After Kory showed a lack of recognition for the teeter at his first show (Bud calls all contacts “walk up”) we decided it would make sense to use a separate name for the teeter.
I’ve always called it “teeter,” and all other contacts “walk,” but teeter sounds alot like “T” — and I use “T” as an attention-getting device when Tempest is working. “T” means look-at-me, check-in, pay-attention, etc.
So we settled on “Bang it!” We’ve both been doing “bang it!” exercises with our dogs 1-2 times a day.
My equipment layout for Tempest is simple … straight line from a pause table is a wing jump and 20 feet of empty floor to the teeter.
Exercise 1: the table exercise … criteria I’m rewarding includes a) move in front of me to the table, b) hop on without hesitation, c) turn and face me, d) lie down. When I approached this exercise the first time, with Tempest’s toy, he didn’t get the idea of behaving in such a specific way for the pleasure of tugging with his toy. So I put away the toy and brought out his string cheese and clicker — he got the behavior I wanted in just a few minutes. Now that he understands (as much as a 5-mo-old pup CAN understand) my criteria, I’ve brought out the toy again and reward for quick downs with excitement and release to the toy.

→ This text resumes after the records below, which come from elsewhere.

Formula	Space group	Case	Theory	Remark	Result
YbIr4P	P6/mmm	-	ML-r²SCAN	-	predicted band-gap energy 0.00 eV
InRbTeSe	Ima2	temperature: 300	ML-r2SCAN+rVV10	-	average lattice thermal conductivity κ<sub>L</sub> at 300 K without isotope scattering (Boltzmann transport equation, r2SCAN) 0.80 W/(m K)
Zr in Ta at 400 K	-	-	ML-r²SCAN	-	free energy of grain boundary segregation -0.55 eV
amorphous As20Se50Hf30	-	-	ML-r2SCAN with HSE06's shift	a learned potential made the glass; this method failed a lab check	predicted Tauc band gap 1.96 eV
crystalline TaZr/amorphous Al<sub>2</sub>O<sub>3</sub>	-	-	ML-r²SCAN	a learned potential made the glass; this method failed a lab check	gate electrode EWF 3.72 eV
AgNi<sub>3</sub>Cu<sub>8</sub>	P4/mmm	-	ML-r²SCAN	-	predicted band-gap energy 0.00 eV
W<sub>2</sub>Cr<sub>3</sub>O<sub>10</sub>	P4<sub>2</sub>nm	neutral V<sub>O</sub> defect, O-rich limit	ML-r²SCAN	-	formation energy E<sub>f</sub> 5.22 eV
SrAg8Pd5Se2	Pmmm	-	ML-r²SCAN	-	bulk modulus 96 GPa
AlAsSb (Sb content 12.5%)/Hg<sub>0.1875</sub>Zn<sub>0.1875</sub>Mg<sub>0.625</sub>S interface, (001) orientation, at the in-plane lattice constant of GaAs	-	-	ML-HSE06+SOC	this method failed a lab check	ΔE<sub>v</sub> (AlAs<sub>0.875</sub>Sb<sub>0.125</sub> relative to Hg<sub>0.1875</sub>Zn<sub>0.1875</sub>Mg<sub>0.625</sub>S) 1.71 eV
1L-GaSe contacted by VS<sub>2</sub>	-	-	ML-r2SCAN+rVV10 with HSE06 band edges	this method failed a lab check	barrier height Φ<sub>Bn</sub> 2.08 eV
amorphous Sn<sub>0.6</sub>Al<sub>0.4</sub>O<sub>1.54</sub>N<sub>0.17</sub> on 4H-SiC	-	-	ML-r2SCAN with hybrid band edges	a learned potential made the glass; this method failed a lab check	ΔE<sub>c</sub> (Sn<sub>0.6</sub>Al<sub>0.4</sub>O<sub>1.54</sub>N<sub>0.17</sub> relative to 4H-SiC) -1.44 eV
Ti<sub>8</sub>C<sub>5</sub>	R-3m	-	ML-r²SCAN	-	electrical resistivity at 300 K 39.5 μΩ cm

Exercise 2: the stay exercise … criteria I’m rewarding include, a) lying down or sitting for a stay, b) staying in a nice-tucked posture — no slouchy sits, no floppy downs, c) an implied stay, that is, if I say sit or down I expect you to maintain that position until I give you more information. He’s had a couple of training sessions on stay, learning to let me walk away, walk around him, or stand beside him — in a sit or down.
Exercise 3: the lead out … criteria I’m rewarding include the stay criteria above, plus a) recognition of my release word, b) excited and vigorous dismount of the table, and c) coming to me across the jump.
Exercise 4: bang-it! … criteria I’m rewarding include, a) approaching the teeter from a wide variety of positions (Tempest puts himself on the teeter, from straight on, from the side, etc.), b) controlling the board’s tip, c) moving boldly to the high end of the teeter and riding it down, d) freezing in position as the board drops, e) stepping off the board with 2 front feet and freezing in his 2-on-2-off position.
I forward chain the complete sequence. First we do a couple of table exercises. Then a couple of stay exercises, leading out a few feet, then walking around the jump, always returning to Tempest to reward him for staying.
After a few of these exercises, I have Tempest go to the pause table and lie down. I say “stay” and walk away.
My goal is to walk to the descent of the teeter but, if Tempest anticipates the release I calmly turn and, without recrimination, return to the table.
It usually takes a couple of tries but he’s always solid on the third or fourth lead out, so I’m confident he’s getting the idea that stay means stay, regardless of where I go.
I walk out to the descent of the teeter, turn a face him, stick my lead hand in front of his path (as a target and an indication that he’ll end his work there), and cue him “T – bang it!”
He comes boldly across the jump, runs with decent speed to the teeter, runs up the teeter, bangs it down, sticks his 2-0-2-0, and freezes. I toss the toy ahead of him, give him his release word (“Yes!”) and let him play with his toy.
I’m pretty excited about this from a puppy.
At mealtimes we’re working on heeling. Not long distances, but with good attention and some precise movement. A few 180’s, some stops and starts, and backing up when he forges towards his meal.